AIM OF THE EXERCISE: According to the court opinion excerpt, how much money did the will in Martin's Estate direct to be given to the adopted daughter, Ella B. Martin?

What the petitioner now asks the court to do is to charge the estate of Mrs. Russ not only with all that portion of the principal, income, profits, etc., which came to her and which were not used by her for her support, comfort, convenience, etc. (notwithstanding the fact that the bequest to her was to be subject to no charges, and that she was in no wise limited either in the extent to which or the purpose for which she might use the same), and to compel the delivery thereof to him in whatever form such principal, profits, etc., existed at the time of her death, but also to charge her with all gifts made by her and compel the delivery to him of the proceeds of all sales made by her, or the stocks, bonds, etc., purchased by her with the proceeds of such sales; all this in addition to the undisposed of portion of the original bequest in its original form. Such a claim, in our judgment, is contrary to the plainly expressed intent of the testator.
In Martin’s Estate, 280 Pa. 573, the will reads as follows: '
“I devise and bequeath my estate and property of whatsoever kind to my wife Mary M. Martin in the manner following, that is to say I give to the said Mary M. Martin my wife the house and lot where we now reside together with all the furniture and fixtures therein- contained, absolutely without conditions and after paying all my just debts and giving to our adopted daughter Ella B. Martin one thousand dollars, in such a manner as she the said Mary M. Martin may deem the most fitting for her use and benefit. The balance of my estate I desire that my wife shall have the use and benefit of so long as she remains my widow. I also appoint her my sole executor without giving bail. And without appraisal and should anything remain over the above it is my wish that the residue shall be divided among my nearest kin share and share alike.”

EXERCISE DATA:
cell's own (N with 2 bonds), which may hold some of the charge, and may be rarer in a real film.", "At charge +1 in cell 4, the guest binds to or undoes a flaw of the cell's own (N with 2 bonds, N with 4 bonds, Si with 5 bonds), which may hold some of the charge, and may be rarer in a real film.", "At charge +2 in cell 1, the guest binds to or undoes a flaw of the cell's own (N with 2 bonds, N with 4 bonds), which may hold some of the charge, and may be rarer in a real film.", "At charge +2 in cell 2, the guest binds to or undoes a flaw of the cell's own (N with 2 bonds, N with 4 bonds), which may hold some of the charge, and may be rarer in a real film.", "At charge +2 in cell 3, the guest binds to or undoes a flaw of the cell's own (N with 2 bonds), which may hold some of the charge, and may be rarer in a real film.", "At charge +2 in cell 4, the guest binds to or undoes a flaw of the cell's own (N with 2 bonds), which may hold some of the charge, and may be rarer in a real film.", "At charge +3 in cell 1, the guest binds to or undoes a flaw of the cell's own (N with 2 bonds, N with 4 bonds), which may hold some of the charge, and may be rarer in a real film.", "At charge +3 in cell 2, the guest binds to or undoes a flaw of the cell's own (N with 2 bonds, N with 4 bonds), which may hold some of the charge, and may be rarer in a real film.", "At charge +3 in cell 3, the guest binds to or undoes a flaw of the cell's own (N with 2 bonds), which may hold some of the charge, and may be rarer in a real film.", "At charge +3 in cell 4, the guest binds to or undoes a flaw of the cell's own (N with 2 bonds), which may hold some of the charge, and may be rarer in a real film."]}, "run_times": ["the guest's starting places, by geometry alone, 4 runs: 13 to 16 s each on 4 vCPUs (AMD EPYC).", "relaxations with a learned potential, and not DFT, 48 runs (113 atoms): 3 to 36 s each on one shared H100.", "relaxations at each charge, in r²SCAN at the searches' cutoff, in our DFT code, 4 runs (113 atoms): 2,325 to 3,611 s each on 8 vCPUs (AMD EPYC).", "single points in r²SCAN, then r²SCAN+rVV10, then PBEsol, with the search for lower states, in our DFT code, 24 runs (112 to 113 atoms): 47 to 220 s each on 8 vCPUs (AMD EPYC, Intel Xeon).", "single points in HSE06, then DD-PBE0, with the search for lower states, in our DFT code, 23 runs (112 to 113 atoms): 13 to 30 s each on one H200.", "single points in HSE06, then DD-PBE0, with the search for lower states, in our DFT code (113 atoms): 22 s on one H100.", "relaxations of the film with the guest taken out, in r²SCAN at the searches' cutoff, in our DFT code, 4 runs (112 atoms): 241 to 660 s each on 4 vCPUs (AMD EPYC, Intel Xeon).", "single points in r²SCAN, with the search for lower states, in our DFT code, 3 runs (112 atoms): 87 to 205 s each on 8 vCPUs (AMD EPYC).", "the free atom in r²SCAN, in our DFT code (1 atoms): 38 s on 8 vCPUs (AMD EPYC).", "the free atom in r²SCAN+rVV10, in our DFT code (1 atoms): 64 s on 8 vCPUs (AMD EPYC).", "the free atom in PBEsol, in our DFT code (1 atoms): 25 s on 8 vCPUs (AMD EPYC).", "the free atom in HSE06, in our DFT code (1 atoms): 30 s on 8 vCPUs (AMD EPYC).", "the free atom in DD-PBE0, in our DFT code (1 atoms): 46 s on 8 vCPUs (AMD EPYC).", "the guest's own crystal, relaxed in r²SCAN, in our DFT code (2 atoms): 23 s on 8 vCPUs (AMD EPYC).", "the guest's own crystal, relaxed in r²SCAN+rVV10, in our DFT code (2 atoms): 21 s on 8 vCPUs (AMD EPYC).", "the guest's own crystal, relaxed in PBEsol, in our DFT code (2 atoms): 15 s on 8 vCPUs (AMD EPYC)."]}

ANSWER BOX: One thousand dollars.